Americans, who 15 years ago were accustomed to paying $18.99 for a CD that would be scratched irreparably within hours of its purchase, have now decided that $10 a month is too much to pay for the entirety of recorded music.
Based on a survey of 3,000 “music listeners,” Nielsen’s 2015 Music U.S. Report says that more and more people are streaming music, but much of it is from unpaid services. 46 percent of respondents said they would be unlikely to subscribe to Spotify or Apple Music because of the expense—which is roughly equivalent of buying a bag of Skittles twice a week, except instead of multicolored blobs of corn syrup, the bag contains virtually every song ever written or recorded, up to and including The Beatles. Even among users who paid for streaming music, 83 percent cited “cost” as the deciding factor behind which service they chose, finishing a hair above “ease of use,” and about 10 percent ahead of “song library.”

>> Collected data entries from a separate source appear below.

Relaxed structures: CrIr8

In CrIr8, a fraction x of the Ir atoms was replaced by Zn. Every composition used one cell of 9 atoms with 8 of these sites, and the atoms and the lattice relaxed.

CrIr8 (I4/mmm), relaxed in r2SCAN (VASP):
{"group": "I4/mmm", "cell": {"a": 8.12, "c": 3.816}, "sites": [["Cr", "2a", 0, 0, 0], ["Ir", "8h", 0.1618, 0.1618, 0.5], ["Ir", "8i", 0, 0.3298, 0]]}

CrIr8 (I4/mmm), relaxed in PBEsol (Quantum ESPRESSO):
{"group": "I4/mmm", "cell": {"a": 8.074, "c": 3.796}, "sites": [["Cr", "2a", 0, 0, 0], ["Ir", "8h", 0.1621, 0.1621, 0.5], ["Ir", "8i", 0, 0.3299, 0]]}

CrZn3Ir5 (Imm2), spin-polarized, relaxed in PBEsol (Quantum ESPRESSO):
{"group": "Imm2", "cell": {"a": 3.748, "b": 8.2, "c": 7.894}, "sites": [["Cr", "2a", 0, 0, 0.005], ["Ir", "2a", 0, 0, 0.6798], ["Ir", "4d", 0, 0.3333, 0.9998], ["Ir", "4d", 0, 0.3395, 0.658], ["Zn", "2a", 0, 0, 0.3358], ["Zn", "4d", 0, 0.3312, 0.3319]]}

CrZn4Ir4 (Cm), spin-polarized, relaxed in PBEsol (Quantum ESPRESSO):
{"group": "Cm", "cell": {"a": 11.331, "b": 3.727, "c": 7.942, "beta": 133.66}, "sites": [["Cr", "2a", 0.0079, 0, 0.0056], ["Ir", "2a", 0.1587, 0.5, 0.0061], ["Ir", "2a", 0.335, 0, 0.684], ["Ir", "2a", 0.3383, 0, 0.3378], ["Ir", "2a", 0.4977, 0.5, 0.2999], ["Zn", "2a", 0.16, 0.5, 0.6578], ["Zn", "2a", 0.1778, 0.5, 0.3488], ["Zn", "2a", 0.3257, 0, 0.9946], ["Zn", "2a", 0.499, 0.5, 0.6653]]}

CrZn7Ir (Imm2), spin-polarized, relaxed in PBEsol (Quantum ESPRESSO):
{"group": "Imm2", "cell": {"a": 3.788, "b": 8.121, "c": 7.933}, "sites": [["Cr", "2a", 0, 0, 0.9938], ["Ir", "2a", 0, 0, 0.6724], ["Zn", "2a", 0, 0, 0.3307], ["Zn", "4d", 0, 0.3322, 0.3337], ["Zn", "4d", 0, 0.3339, 0.6625], ["Zn", "4d", 0, 0.3374, 0.0053]]}

CrZn8 (I4/mmm), spin-polarized, relaxed in PBEsol (Quantum ESPRESSO) (doubtful: two programs disagree under PBEsol):
{"group": "I4/mmm", "cell": {"a": 8.028, "c": 3.833}, "sites": [["Cr", "2a", 0, 0, 0], ["Zn", "8h", 0.1669, 0.1669, 0.5], ["Zn", "8i", 0, 0.3341, 0]]}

The Nielsen report also estimates that the average American spends $152 annually on music, with most of that going to live music. Streaming services only account for 7 percent, neck and neck with gift cards, but all things considered, digital music has made significant headway, as streaming (7 percent), satellite radio (11 percent), and digital recordings (11 percent) combined have more twice the revenue of physical recordings (13 percent for CDs, vinyl, and the 8-track revival you just know is coming).
With 10 million subscribers to Apple Music, and more than 20 million for Spotify, streaming music has convinced plenty of Americans having instant access to a vast catalog of music is worth the money. The rest of the country, however, is still holding out until everything they want can be hand-delivered to them for free on the back of a unicorn.